Published: Thursday, November 3, 2011

Updated: Friday, November 4, 2011 13:11

 

If I were to say the word "role playing," what is the first thing that comes to mind?  Dungeons and Dragons?  World of Warcraft? Bedroom foreplay?

Back in the early days, basically before the turn of the century, role players had the stigma of being slobbish nerds who lived in their parent's basements well past the age of thirty. At the best.

In the mid 80s and early 90s, several fundamentalist groups and concerned parents linked the most popular role playing game of the time, Dungeons and Dragons, to suicides and Satanic worship, a stigma that has dogged the genre ever since.

In either case, an assumption was that role players were isolationist fringe characters.
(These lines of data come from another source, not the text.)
Q: What does DFT (r2SCAN) give for PbCu₂O₃ [Cmmm, No. 65]?
A: The volumetric mass density is 7.745 g/cm³, the mean nearest-neighbour distance is 2.021 Å, the a is 3.907 Å, the unit-cell parameter b is 11.60 Å, the lattice constant c is 3.617 Å and the mean distance d_avg of the 8 nearest atoms from the Pb site is 2.682 Å.

Task: estimate the DFT (r2SCAN) result for HfZrCu₂Ga₂ [P6̄m2, No. 187] (-0.5% strain applied along the [0001] axis).
Answer: a 4.197 Å, lattice constant c 12.74 Å, volumetric mass density 9.162 g/cm³, mean nearest-neighbour distance 2.571 Å, shortest Cu nearest-neighbour distance 2.423 Å and distance from Cu to its farthest first-shell neighbor 2.427 Å

Task: estimate the DFT-LDA result for InAl₃N₂P₂ [P3m1, No. 156] (remark: doubtful: it includes the strain energy of another functional's geometry).
Answer: ΔHf -0.53 eV atom⁻¹

Task: estimate the SCAN result for double perovskite La₂FeCoO₆ [R3̄, No. 148].
Answer: theoretical band gap 1.15 eV

Task: estimate the MACE-MPA-0 (machine-learned potential) result for InGa₂B₂Bi₅ [R3m, No. 160].
Answer: ΔHf 0.42 eV atom⁻¹

Q: What does PET-OMat-S (machine-learned potential) give for Fe₃Ga [Pm3̄n, No. 223]?
A: The ΔHf is -0.08 eV atom⁻¹.

Q: What does DFT (r2SCAN) give for TiTaCo3Ir [R3m]?
A: The D(E) averaged from about 0.2 eV below to about 0.2 eV above EF is 0.913 states/eV per atom, the spin polarisation of the electronic states near the Fermi level is -23.28 % and the maximum local spin moment is 1.611 μB.

Q: What does HSE06+D3(BJ) give for C₁₈H₈N₄Te₂ [C2/m, No. 12] (biaxially strained by +2% in the (001) plane, cell otherwise fixed)?
A: The theoretical band gap is 0.00 eV.

Task: estimate the DFT (PBEsol) result for Cr₂CoGe [P4/mmm, No. 123] (remark: doubtful: the cell is unstable against strain in DFT).
Answer: elastic tensor component C11 255.1 GPa, elastic tensor component C12 302.7 GPa, elastic tensor component C13 186.4 GPa, elastic tensor component C33 352.9 GPa and elastic tensor component C44 118.2 GPa

Task: estimate the r2SCAN+D4 result for Na₃PO₄ [I4̄2m, No. 121].
Answer: theoretical minimum direct energy gap 4.776 eV

Q: What does hybrid DFT (HSE06) give for Rb₄Mg₂SnSi [Amm2, No. 38]?
A: The volume is 41.1 Å³/atom.

Task: estimate the DFT (PBEsol) result for HfTiPd₂Ge₄ [P4mm, No. 99].
Answer: lowest optical phonon frequency at Γ (imaginary shown as negative) 83.91 cm^-1

Task: estimate the HSE06+D3(BJ) result for CN2OTe2 [P212121].
Answer: theoretical minimum direct energy gap 1.153 eV and median optical excitation energy 3.873 eV

Task: estimate the PBEsol+DMFT result for Ti₂Hf₂O₇ [C2/m, No. 12].
Answer: largest lasting magnetic moment of any d shell in the paramagnetic regime 0.970 μB and largest instantaneous d-shell magnetic moment 1.312 μB

Q: What does hybrid DFT (HSE06) give for W₃MoO₁₂ [I4mm, No. 107] (remark: doubtful)?
A: The optical extinction coefficient at a wavelength of 589 nm is 0.014.

Q: What does DFT (PBEsol) give for In3Al5As3Sb5 [R3m] (on the lattice of Ga3Al5As3Sb5)?
A: The arithmetic mean of the Voigt and Reuss shear moduli is 24.73 GPa, the modulus of elasticity (Hill average) is 66.60 GPa, the elastic tensor component C11 is 107.8 GPa, the elastic tensor component C12 is 57.76 GPa, the elastic tensor component C13 is 49.06 GPa and the elastic tensor component C33 is 124.6 GPa.

Q: What does MACE-MPA-0 (machine-learned potential) give for Lu₂HfN₂S₂ [I4/mmm, No. 139]?
A: The ΔHf is -1.74 eV atom⁻¹.

Q: What does TPSS give for Ba₅Al₆ [P6̄m2, No. 187]?
A: The D(E) averaged from about 0.4 eV below to about 0.4 eV above EF is 0.656 states/eV per atom.

Task: estimate the MACE-MPA-0 (machine-learned potential) result for Ag₇AuAl₂Sb [Cm, No. 8].
Answer: arithmetic mean of the Voigt and Reuss shear moduli 18.87 GPa, modulus of elasticity (Hill average) 52.31 GPa, polycrystalline Poisson's ratio ν (Hill average) 0.386, aggregate compressional wave velocity VP 3.297 km s⁻¹, shear sound speed (polycrystalline) 1.419 km s⁻¹ and elastic Debye temperature θD 181.6 K

Task: estimate the DFT (PBE) result for CaCr₂Ga₉ [P6/mmm, No. 191].
Answer: a 8.623 Å and lattice constant c 3.239 Å

Task: estimate the hybrid DFT (HSE06) result for Sb₄AlP₅ [I4̄m2, No. 119] (in the unit cell of In₄AlP₅).
Answer: theoretical band gap 0.00 eV

Q: What does DFT (r2SCAN) give for Ag2HgSnSe4 [Pmn21]?
A: The volume is 28.2 Å³/atom.
In the lab, Ag2HgSnSe4 (Pmn21) shows a volume of 27.13 Å³/atom (diffraction).

Task: estimate the DFT-LDA result for Sc₂S₂Se [R3̄m, No. 166].
Answer: me* 0.77 m0

Q: What does PET-OMAD-S (machine-learned potential) give for Ge₇Si [P4̄m2, No. 115] (+1% strain applied along the [100] axis)?
A: The lowest optical phonon frequency at Γ (imaginary shown as negative) is 68.11 cm^-1.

But in the past decade, society has begun to see that loner persona is not the case with role players, thanks to a role playing community that has become much more vocal about its hobbies.

From Oct. 21 to Oct. 22, BlizzCon, the gaming convention put on by Activision-Blizzard, the company that produced World of Warcraft, drew nearly 26,000 people according to the New York Times article "Best Friends, in Fantasy and Reality."

The article continues on with descriptions of interactions between game developers and fans and even guild members who had never met before thanks to one member being deployed in Iraq. And this was a smaller convention for the genre.

San Diego, Cali.'s Comic Con expected over 125,000 attendees for this year's four-day convention according to San Diego Magazie, and Indianapolis, Ind.'s 2011 GenCon convention broke its attendance record with 36,733 attendees.

ISU's own gaming convention, ISU Con, drew in 350 people, said Kayla Graham, the president of the sponsoring organization, the ISU Role Player's Guild.

My point, then, is that this subgroup of geek culture is not what everyone assumes.  Role players are not the creepy basement-dwellers some people think they are, but rather social, outgoing people.

And not only is the loner stereotype being broken, role playing and gaming in general are becoming widely accepted by pop culture. For instance, take Felicia Day's web series "The Guild," which just finished its fifth season.

The web series breaks down several of the stereotypes—the neurotic recluse, the douche bag teenager, the socially inept oddball—and shows these people come together and become friends in real life, where they form unbreakable bonds, despite infighting that develops through rival guilds and convention nightmares.

The web series boasts 73,446 followers on Twitter and 311,391 likes on Facebook.

This shows just how much role playing has begun divesting itself of the stereotypes that have been forced upon it.

But this change in perception is not just being displayed in stereotype changes, but is also becoming a multi-billion dollar industry thanks to this increase in popularity.

Activision-Blizzard's website stated that their March 2011 quarterly earnings were up to 1.449 billion dollars, a nearly 141 million dollar increase from March 2010.

According to a June 2011 Gamasutra.com article, Activision-Blizzard announced that 11.1 million people subscribe to the game, which was a decrease from previous years.

In many ways, role playing is moving from the dark into mainstream media and pop culture.